Before two teams even compete, they have to decide what maps to play with a pick and ban process. That is, there is a map pool (of seven maps), and the teams pick the maps that they are best at and ban the ones that their opponents are better at. Of course, this selection is anything but random and the teams should consider how to increase their odds of a win.

Petri et al. (2021) provide a study of the map selection process for a best-of-three match (see the figure below for an illustration of the process). In their study, they use data on 8,753 games (165 professional teams playing a total of 3,595 matches) to show how using machine learning to pick maps can increase the expected win probability by ~10 percentage points.

Notice that a good team is able to not only consider what maps they are best at and what maps their opponent are best at, but also to take into the expectations of what maps to play. A good team can then surprise the opponent if they prepare for a map they usually do not play (and thereby making it more difficult for the opponent for make a strategy against the team, i.e., anti-strat).

Once the two teams have decided what maps to play, it is all about winning the maps. The most straightforward way to win a map is to eliminate the enemy team. To value a player, we can therefore look at how many kills that specific player got, i.e., his or her kill-death ratio (KDR).

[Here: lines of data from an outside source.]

{"formula": "rhombohedral Ti3Mo2Mg", "sg": "#161", "xc": "ML-r2SCAN", "total density of states (TDOS) at E_F [per eV per atom]": 0.9}
{"formula": "tetragonal Ba2In7V", "sg": "#115", "xc": "ML-r2SCAN", "total density of states (TDOS) at E_F [per eV per atom]": 0.33}
{"formula": "orthorhombic Ti4GaC2", "sg": "#63", "xc": "ML-r2SCAN", "total density of states (TDOS) at E_F [per eV per atom]": 0.49}
{"formula": "rhombohedral Mg7In6", "sg": "#166", "xc": "ML-r2SCAN", "total density of states (TDOS) at E_F [per eV per atom]": 0.40}
{"formula": "trigonal Sc12Ag2Ge3As2Se13", "sg": "#157", "xc": "ML-r2SCAN", "total density of states (TDOS) at E_F [per eV per atom]": 0.13}
{"formula": "tetragonal Fe4Ni6Ag15Te25O25", "sg": "#115", "xc": "ML-r2SCAN+rVV10", "total density of states (TDOS) at E_F [per eV per atom]": 0.19}
{"formula": "Zr2Ti4Be2Cu4C9", "sg": "I-4m2", "xc": "ML-r2SCAN", "total density of states (TDOS) at E_F [per eV per atom]": 0.16}
{"formula": "rhombohedral Zr3Ga8Cu", "sg": "#160", "xc": "ML-r2SCAN", "total density of states (TDOS) at E_F [per eV per atom]": 0.32}
{"formula": "orthorhombic Sc3CAs", "sg": "#62", "xc": "ML-PBEsol", "total density of states (TDOS) at E_F [per eV per atom]": 0.7}
{"formula": "orthorhombic MnIn3P3Ru2", "sg": "#65", "xc": "ML-r2SCAN", "total density of states (TDOS) at E_F [per eV per atom]": 0.30}
{"formula": "tetragonal TaAl3In8Ni3Ir", "sg": "#123", "xc": "ML-r2SCAN", "total density of states (TDOS) at E_F [per eV per atom]": 0.35}
{"formula": "tetragonal ordered MgIn0.2Ga0.8", "sg": "#123", "xc": "ML-r2SCAN", "total density of states (TDOS) at E_F [per eV per atom]": 0.34}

Task: estimate the ML-HSE06 + spin-orbit coupling result for the Ge0.25Si0.75/Ge0.6875Si0.3125 heterojunction grown on Si0.875Ge0.125(001) (remark: this method failed a lab check).
Answer: barrier height for electrons going from the first layer to the second layer 0.2 eV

Approximate values from a learned model for known or invented materials (not calculations)

ML-r2SCAN shifted to the HSE06 gap + SOC predicts that At5Ca4P [C2/m, #12] has a double refraction for 589 nm light of 0.030.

* amorphous Be0.8Al0.2O1.2 on GaN: ML-r2SCAN with hybrid band edges (remark: a learned potential made the glass; this method failed a lab check) conduction-edge offset (insulator relative to the semiconductor) 3.04 eV
* stack with a mixed oxide of cerium (50%) and indium (50%) between amorphous SiO2 and amorphous HfO2: ML-r2SCAN (remark: a learned potential made the glass; this method failed a lab check; the HfO2 is largely crystalline) threshold-voltage change (ΔVTH) -0.341 V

$$ KDR = \frac{Kills}{Deaths} $$

The more kills a player get (relative to his or her number of deaths), the better the KDR. The main limitation is that it captures very little of what is actually going on in a round. You can in theory be the most influential player on the team and deal 495 damage and still have a KDR of 0. One alternative is to consider the average damage per round (ADR).

$$ ADR = \frac{Total\;damage}{Rounds} $$

The main limitation is that it is still a very simplistic measure that does not take a series of other influential factors into account. For one, it is not taking into account how often you survive and the type of damage you are doing. One metric that takes these factors into accout is the KAST, i.e., the kills, assists, survivals, and trades, provided by a player (trades, for example, is when you are able to revenge the death of a team mate shortly after he or she is killed). We can then divide this by the number of rounds to get the KAST%.

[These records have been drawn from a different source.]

Approximate values from a learned model for real and hypothetical materials (not simulated directly).

[ML-r²SCAN+rVV10] C6Li6CuN8O4 (space group P2_1/c, no. 14), (10-1) slab: isotropic part of the surface stress tensor (positive for tension) = 0.07 N/m
[ML-r²SCAN] NiNb3S6 (space group P6_322, no. 182), (0001) slab: isotropic part of the surface stress tensor (positive for tension) = -0.35 N/m
[ML-r²SCAN] Mg2Ti3O8 (space group C2/m), (110) surface: isotropic part of the surface stress tensor (positive for tension) = 0.76 N/m
[ML-r²SCAN] SrFe2Al9 (space group P6/mmm), (11-20) surface: isotropic part of the surface stress tensor (positive for tension) = 0.53 N/m
[ML-r²SCAN] K14ScZn7Kr2F35 (space group P-1, no. 2), (010) slab: isotropic part of the surface stress tensor (positive for tension) = 0.16 N/m
[ML-r²SCAN] WB (space group Cmcm), (010) surface: isotropic part of the surface stress tensor (positive for tension) = 4.67 N/m
[ML-r²SCAN] SrAg6In4 (space group P-6, no. 174), (10-10) slab: isotropic part of the surface stress tensor (positive for tension) = 0.65 N/m
[ML-r²SCAN] RuScAl2 (space group Fm-3m), (111) surface: isotropic part of the surface stress tensor (positive for tension) = 2.00 N/m
[ML-r²SCAN+rVV10] sylvanite (AgAuTe4), (102) slab: isotropic part of the surface stress tensor (positive for tension) = 0.24 N/m
[ML-r²SCAN+rVV10] Ba2OBrF (space group P3m1, no. 156), (10-10) slab: isotropic part of the surface stress tensor (positive for tension) = 0.02 N/m
[ML-r²SCAN] AuSCN (space group C2/c, no. 15), (100) slab: isotropic part of the surface stress tensor (positive for tension) = 0.04 N/m
[ML-r²SCAN+rVV10] Zn5TeS6 (space group P4_2/mmc, no. 131), (102) slab: isotropic part of the surface stress tensor (positive for tension) = 0.27 N/m
[ML-r²SCAN] UAsS (space group Pnma, no. 62), (100) slab: isotropic part of the surface stress tensor (positive for tension) = 1.06 N/m
[ML-r²SCAN+rVV10] K20Zn2Pb3O15 (space group P2_1, no. 4), (001) slab: isotropic part of the surface stress tensor (positive for tension) = 0.26 N/m
[ML-r²SCAN] Be2Sn2AsP3 (space group C2, no. 5), (100) slab: isotropic part of the surface stress tensor (positive for tension) = 0.85 N/m
[ML-r²SCAN] PtP2 (platinum diphosphide) (space group C2/c, no. 15), (110) slab: isotropic part of the surface stress tensor (positive for tension) = 1.51 N/m
[ML-r²SCAN+rVV10] TlYThTe4 (space group P2/m, no. 10), (110) slab: isotropic part of the surface stress tensor (positive for tension) = 0.20 N/m
[ML-r²SCAN] NaBe4P3 (space group Cmcm, no. 63), (001) slab: isotropic part of the surface stress tensor (positive for tension) = -0.26 N/m
[ML-r²SCAN] MoO3 (molybdenum trioxide) (space group Pna2_1, no. 33), (110) slab: isotropic part of the surface stress tensor (positive for tension) = 0.88 N/m
[ML-r²SCAN] MnN2Br2 (space group C2/m, no. 12), (111) slab: isotropic part of the surface stress tensor (positive for tension) = 0.06 N/m
[ML-r²SCAN] Rh7Ni (space group P4/mmm), (113) surface: isotropic part of the surface stress tensor (positive for tension) = 2.65 N/m
[ML-r²SCAN] Y3SnC (space group Pm-3m, no. 221), (110) slab: isotropic part of the surface stress tensor (positive for tension) = 1.52 N/m
[ML-r²SCAN+U] AlCF6 (space group R-3, no. 148), (11-20) slab: isotropic part of the surface stress tensor (positive for tension) = 0.01 N/m
[ML-r²SCAN] AgBiF4 (space group P2_13, no. 198), (210) slab: isotropic part of the surface stress tensor (positive for tension) = 0.42 N/m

$$ KAST\% = \frac{Kills + Assists + Survivals + Trades}{Rounds} $$

The problem with KAST is that is does not distinguish between the different inputs, and it is just as important surviving as it is providing a kill. In addition, there are various factors still not being addressed.

In order to provide a more nuanced rating, HLTV, the world’s leading CSGO site, introduced their HLTV Rating 1.0 back in 2010. The rating for an individual player is given by this formula (RWMK stands for Rounds With Multiple Kills):

$$ Rating\;1.0 = \frac{Kill\;rating + 0.7 \times Survival\;rating + RWMK\;rating}{2.7} $$

This measure can go from 0 to 3. The kill rating is calculated as Kills/Rounds/AverageKPR, where AverageKPR is 0.679 (average kills per round). The survival rating is calculated as (Rounds-Deaths)/Rounds/AverageSPR, where AverageSPR is 0.317 (average survived rounds per round). The RWMK is calculated as (1K + 4*2K + 9*3K + 16*4K + 25*5K)/Rounds/AverageRMK, where AverageRMK is 1.277 (average value calculated from rounds with multiple kills). Accordingly, is is better to kill five players in one round than one player every round for five rounds (you can find more information on the rating here).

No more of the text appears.